Cheung Kong Infrastructure (CKI) quietly priced a $300 million perpetual bond on Thursday evening, after a delay of close to a week as the company had earlier faced technical issues surrounding its hybrid listing on the Luxembourg Stock Exchange.

The bonds were priced at par and offered a 7% yield — the same terms it had marketed the deal at the previous Friday. However, CKI chose to issue the shares through a private placement this time, and at a 6.5% discount to last Thursday’s close of HK$43.55 ($5.60) per share. The company is said to have offered a share discount instead of a private banking rebate, which was offered to accounts previously.

CKI, which is controlled by Hong Kong tycoon Li Ka-shing, agreed to issue 56.2 million shares at HK$40.73 per share, with the shares to be held by the fiduciary, The Bank of New York Mellon.

Lead banks Goldman Sachs and J.P. Morgan did the deal so quietly — and without releasing any distribution statistics — that some market participants assumed both banks’ asset management arms bought a lot of the paper.

The company reportedly gathered an order book in excess of $600 million the previous Friday — before it was forced to delay the deal due to questions from Luxembourg’s stock exchange. This time, it tapped only a few investors.

According to analysts, the deal will increase the company’s ability to make acquisitions and reduce its gearing levels, and if all goes well it will be able to sell shares at a higher price in the future to redeem the bonds. CKI can direct the fiduciary to sell the shares it holds at anytime at a price above HK$40.73. The proceeds will be on-lent by the fiduciary to CKI in the form of a senior promissory note to the fiduciary for the same amount.

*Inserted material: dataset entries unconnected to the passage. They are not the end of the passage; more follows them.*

Predictions of a model fitted to DFT for possibly hypothetical materials (not calculations):

formula, space group, functional, estimated E_g (with SOC) [eV]
Li2Hg4Se2S3, "Cm, monoclinic", ML-HSE06, 0.79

Properties predicted by machine learning for materials that may not exist:

| Compound | Space group | Case | Theory | Remark | Result |
|---|---|---|---|---|---|
| Ge4InSi | #187 | - | ML-r²SCAN | - | predicted band gap 0.00 eV |
| La2MgPd3As4 | Pc | (100) surface | ML-r²SCAN | - | surface energy 0.85 J/m² |
| strontium (Sr) | #194 | isolated Ba impurity | ML-r²SCAN | - | heat of solution from its element 0.29 eV |
| amorphous Zr-Ta-Al-Si-O (cation ratio Zr:Ta:Al:Si = 58:27:8:7) | - | - | ML-r²SCAN | a learned potential made the glass | static dielectric constant 19.2 |
| aluminum telluride (Al2Te3) | #44 | (010) face | ML-r2SCAN+rVV10 | - | surface energy 0.44 J/m² |
| amorphous Si63Ge30Zr7 oxide | - | - | ML-r2SCAN+rVV10 | a learned potential made the glass | formation energy -2.63 eV/atom |
| Ag3Mg | #136 | - | ML-r²SCAN | - | plasma frequency 6.96 eV |
| LiSbS2 | #15 | (102) face, from the bulk band edges | ML-HSE06 | - | ionization energy 4.84 eV |
| CuLaTe2 | #10 | - | ML-HSE06 | - | predicted band gap 1.01 eV |
| Fm-3m PtIn2(110)/P21/c XeF4(10-2) | - | - | ML-r2SCAN+rVV10 | this method failed a lab check | work of separation 3.34 J/m² |
| amorphous C62Na38 oxide | - | - | ML-r2SCAN+rVV10 | a learned potential made the glass | density 2.79 g/cm³ |
| digallium pentatelluride (Ga2Te5) | #87 | - | ML-r2SCAN+rVV10 | - | hole mass 0.47 m_e |
| BABF (BaAl(BO3)F2) | #190 | point defect Ti_B | ML-r2SCAN with HSE06 band edges | further charges may be stable | transition level above valence band (0/-1) 6.43 eV |
| two-layer VSb2Te4 | - | - | ML-r2SCAN+rVV10 | this method failed a lab check | work of separation 0.317 J/m² |
| amorphous (Hf0.5Zr0.26Ge0.24)O2 | - | - | ML-r2SCAN+rVV10 | a learned potential made the glass | Young's modulus 125 GPa |
| BeCd2Te3 | #36 | point defect Te_Cd | ML-DD-RSH-CAM | further charges may be stable | transition level above valence band (+1/0) 0.53 eV |
| Ge10H6N2O4 | #2 | point defect v_O | ML-DD-RSH-CAM | further charges may be stable | transition level above valence band (+1/0) 0.82 eV |
| Al(001) on SiO2(101) (α-cristobalite structure) | - | - | ML-r2SCAN+rVV10 | this method failed a lab check | work of separation 0.19 J/m² |
| bismuth (Bi) | #225 | isolated As impurity | ML-r²SCAN | - | heat of solution from its element 0.34 eV |
| TaAlSrBaO6 | #216 | - | ML-r²SCAN | - | hole mass 1.84 m_e |
| AlScAg2Te4 | #17 | (011) face | ML-r²SCAN | - | surface energy 0.28 J/m² |
| film of NbB on GaN(000-1) | - | - | ML-r2SCAN with HSE06 band edges | this method failed a lab check | electron barrier 0.20 eV |
| Zr0.6Ga0.4O1.8/ML WS2 heterojunction | - | - | ML-r2SCAN with hybrid band edges | a learned potential made the glass; this method failed a lab check | electron barrier 1.25 eV |
| LiZnIn4Ni5Pd | P-1 | - | ML-r²SCAN | - | formation energy -0.21 eV per atom |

Estimates, from a fitted model

ML-estimated volume per atom V₀ [Å³]:
Ta7B6C3 10.4
Pb3SeO6 (P2_1/m) 17.2
NiKAsH12O10 9.5
Ni6Te3Cl2O12 13.8
Na3Co0.25Cu0.75O2 15.2
Mo2LiPO9 12.9
V4Sn3B2 14.4
K4WNa3O14 15.3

Surrogate-model predictions for known or invented materials:

ML-r²SCAN with HSE06 band edges gives the Sc2Sb/4H-SiC(000-1) contact (remark: this method failed a lab check) a Schottky barrier to the conduction band of 1.2 eV. ML-r²SCAN predicts that KScSiS4 [P1] has a modulus of elasticity in shear of 15 GPa.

ML estimates for known or invented materials (not first-principles results):

ML-r2SCAN meta-GGA run on a-SiO2/a-HfO2 heterostructure with a ternary oxide interlayer of 50 cation% La and 50 cation% Eu (remark: a learned potential made the glass; this method failed a lab check; the HfO2 is largely crystalline) finished: threshold voltage shift ΔVth = -0.54 V
ML-r2SCAN meta-GGA run on a-SiO2/a-HfO2 heterostructure with a ternary oxide interlayer of 50 cation% Rb and 50 cation% Ti (remark: a learned potential made the glass; this method failed a lab check; the HfO2 is largely crystalline) finished: threshold voltage shift ΔVth = -1.13 V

Task: estimate the ML-r²SCAN+rVV10 result for Sc4SbAs3 [Pm-3m].
Answer: G 57 GPa

Q: What does ML-DFT (r2SCAN) give for Ni3La/amorphous hafnium oxide, with 4.5 O/nm² at the interface (remark: a learned potential made the glass; this method failed a lab check)?
A: The gate electrode EWF is 3.8 eV.

Task: estimate the ML-r²SCAN+U result for VMo3(PO4)6 [C2/m].
Answer: electron effective mass m* 8 m_e

Q: What does ML-DFT (r2SCAN) give for SnCrCaO6 [P312]?
A: The hole effective mass is 4 m_e.

Task: estimate the ML-r²SCAN and r²SCAN+rVV10 result for BeK2SiS4 [Cmm2].
Answer: static relative permittivity 7

Q: What does ML-DFT (r2SCAN) give for a dilute Mn solute in Ru [P63/mmc]?
A: The E_sol relative to the pure solute element is 0.1 eV.

Q: What does ML-hybrid DFT (HSE06) give for CuLiO2 [P6_3/m]?
A: The estimated electronic band gap is 2.7 eV.

Q: What does ML-r²SCAN+rVV10 give for In2Zn2SeS4 [P-3m1]?
A: The average LTC at room temperature excluding isotope scattering, from r2SCAN Boltzmann transport calculations is 5 W/m-K.

Q: What does ML-DFT (r2SCAN) give for the Gd–Pa exchange defect in PaGdO4 [I4_1/a] (charge: 0)?
A: The formation energy of a close antisite pair is 1.1 eV.

Q: What does ML-hybrid DFT (HSE06) give for the (102) facet of AgLaOSe [P4/nmm] (from the bulk band edges)?
A: The valence band maximum below the vacuum level is 5.0 eV.

Task: estimate the ML-hybrid DFT (HSE06) result for Sc4ZnPbK6S12 [P-1].
Answer: ΔH_f -1.5 eV atom⁻¹

Q: What does ML-HSE06 with spin–orbit coupling give for Zn0.875Mg0.125S/In0.5Al0.375Ga0.125As on AlAs(001) (remark: this method failed a lab check)?
A: The conduction band offset E_c(In0.5Al0.375Ga0.125As) − E_c(Zn0.875Mg0.125S) is -0.2 eV.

| Crystal | Symmetry | Theory | Result |
|---|---|---|---|
| Co5Fe2B4 | R3m | ML-DFT (r2SCAN) | resistivity–mean free path product along the best axis 12.9 ×10⁻¹⁶ Ω m² |
| Ni8GaAs8F7 | P-43m, no. 215 | ML-DFT (r2SCAN) | spin polarization at the Fermi level -2 % |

CaO2 (I4/mmm) by ML-r2SCAN shifted to the HSE06 gap → refractive index n (λ = 589 nm) 1.8
Ca2NbV2CoO11 (P2_1) by ML-r2SCAN+U shifted to the HSE06 gap → refractive index n (λ = 589 nm) 2.2
C13H17ClN2O (P-1) by ML-r2SCAN+rVV10 shifted to the HSE06 gap → refractive index n (λ = 589 nm) 1.8
CuCrF6 (R-3) by ML-r2SCAN shifted to the HSE06 gap → refractive index n (λ = 589 nm) 2.5
Sr2P4IrWO16 (P2_1) by ML-r2SCAN shifted to the HSE06 gap → refractive index n (λ = 589 nm) 1.8
CaNa2PdF6 (C2/m) by ML-r2SCAN shifted to the HSE06 gap → refractive index n (λ = 589 nm) 1.5
Rb2ZnPd2O6 (C2/m) by ML-r2SCAN shifted to the HSE06 gap → refractive index n (λ = 589 nm) 2.4
RbSi2Te7Br (Cm) by ML-r2SCAN+rVV10 shifted to the HSE06 gap → refractive index n (λ = 589 nm) 3.7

This arrangement gives CKI the option to sell shares to the market, bit by bit, instead of at one go. “The company wants to increase their free float and they have the option to sell those shares at any time,” said a source. “If they did a big block at one go, they would have to offer a bigger discount. The last time they sold at a 7% discount.”

In July 2011, CKI had sold $438 million worth of shares through a top-up placement that was priced at HK$40.41, or a 7% discount to the previous day’s close of HK$43.45.

If CKI chooses to call back the bonds at par after the second year, it can sell the shares at any price it wants to. Investors also have the option to convert their bonds into shares after five years at HK$40.73.

If CKI starts to sell shares before the second year, the bonds could rally as the likelihood of the company calling the bonds would be high and, in that case, the bonds offer a juicy coupon for a short tenor (assuming CKI calls the bonds at the second year).

Goldman was the sole structuring agent on the transaction.

Away from CKI, Sumitomo Mitsui Banking Corp has mandated Barclays Capital, UBS, Citi, Goldman and SMBC Nikko to arrange a series of fixed income investor calls and meetings in Asia and Europe starting on February 20. The company plans to issue a subordinated dollar bond subject to market conditions.